Then came the pivot which saved us. Mr Fang started reworking the menu. He decided traditional Shanghainese wasn’t going to cut it. He needed to make his food more approachable while still being unique. This was a time when places like Henry Hunan’s and The Mandarin were drawing long lines with food that was different from the typical Chinese American fare. He started experimenting with local fresh produce and ingredients that Americans love and fused those ingredients with traditional Chinese dishes and flavors. Broccoli, tomatoes, cilantro, leeks, yams, snap peas, salmon, halibut, were just a few ingredients he fell in love with after immigrating to the U.S. I remember going to the local supermarket in the Inner Sunset on 26th avenue, picking up leeks and cilantro for a fresh garlic green sauce he would blend up with toasted sesame oil, almost like a chimichurri and serve that over a perfectly pan seared piece of halibut. I’ll never forget the day he introduced his sizzling salmon in black bean sauce. I was often his first taste tester because I loved trying everything my dad would make. The dish was a showstopper; the smoke, the smell, and the sound, customers would ooo and ahhh as the skillet gets placed in front of them. He also took classic popular appetizers and put his fun spin on it. Onion cakes and fried postickers were laden with a spicy garlicy peanut sauce (which gained a cult following). He filled his pan-fried veggie buns with freshly diced zucchinis and peas that gave the buns a juicy fresh pop rather than the typical soft fillings dim sum places made using mushrooms, vermicelli noodles, and cabbage.

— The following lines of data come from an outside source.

Crystal record: Al2Ge2O5 (P-3m1)

Al2Ge2O5 was built from Sc2Ge2O5 (P-3m1; itself made from Ge2Sb2Te5 by substitution) by replacing Sc by Al.

How was it computed?
The geometry is from rev-vdW-DF2 (VASP, 520 eV cutoff) under symmetry constraints.

Computing times, on virtual CPUs of a shared server
Method | k-points | One run
rev-vdW-DF2 (VASP) | 9×9×2 | not given
r2SCAN (GPAW) | 9×9×2 | 2.6 min on 2 CPUs
One run is the wall time to compute the 9-atom cell from scratch, at fixed geometry with those k-points, plus any analysis of its bands, orbitals and charges, which differs between methods.

A machine-learned potential finds that this structure, once disturbed, distorts and gains at least 258 meV per atom.

Where are the atoms?
data_Al2Ge2O5
_symmetry_space_group_name_H-M 'P-3m1'
_symmetry_Int_Tables_number 164
_cell_length_a 2.988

House of Nanking's Famous Fried Onioncakes with House Peanut Sauce. In contrast to the traditional more bread like scallion pancake dish, ours is light, crispy and juicy.

It felt like he opened a door into a new cuisine that he was born to create. It felt like the ideas would just come every week as we got busier and busier. This pivot is what changed everything for us. And because I experienced it first hand, it’s allowed me to be the chef that I am today. I don’t feel bound to a particular cuisine when I’m in the kitchen creating a menu item. The base of Fang’s cuisine is Chinese but the influence comes from all over. When I first opened Fang, I based 50% of the lunch menu on this Grilled Bao Burger concept. I worked on getting custom baos made the size of burger buns, filled them crispy fish filet, stir fried ground pork, pork belly, fried chicken, topped with pickled veggies and a secret sauce. We would sear the buns in a panini press and make it slightly crisp on the outside. The idea was a flop. It had way too much going on with it which made execution hard and the bold flavors and textures were indiscernible as they competed with each other. I swallowed the rejection pill and decided to scrap the whole idea and rework the lunch menu with my dad. I eventually reworked the bun concept and turned it into a two-three bite appetizer dish and after a few iterations, it’s become one of our number one sellers. Our Fang’s Buns have now gained its’ own cult following, much like our fried potstickers with peanut sauce at Nanking has. I have my dad to thank for this lesson. As businesses owners, it’s important to learn how to make pivots. Not every idea you jump into will work, in fact many ideas that end up succeeding have manifested through more iterations than you think.

The final iteration of my famous creation, Fang's Buns with Pork Belly

Crispy melt in your mouth pork belly coated in our secret sauce sandwiched between a soft pillowy bun.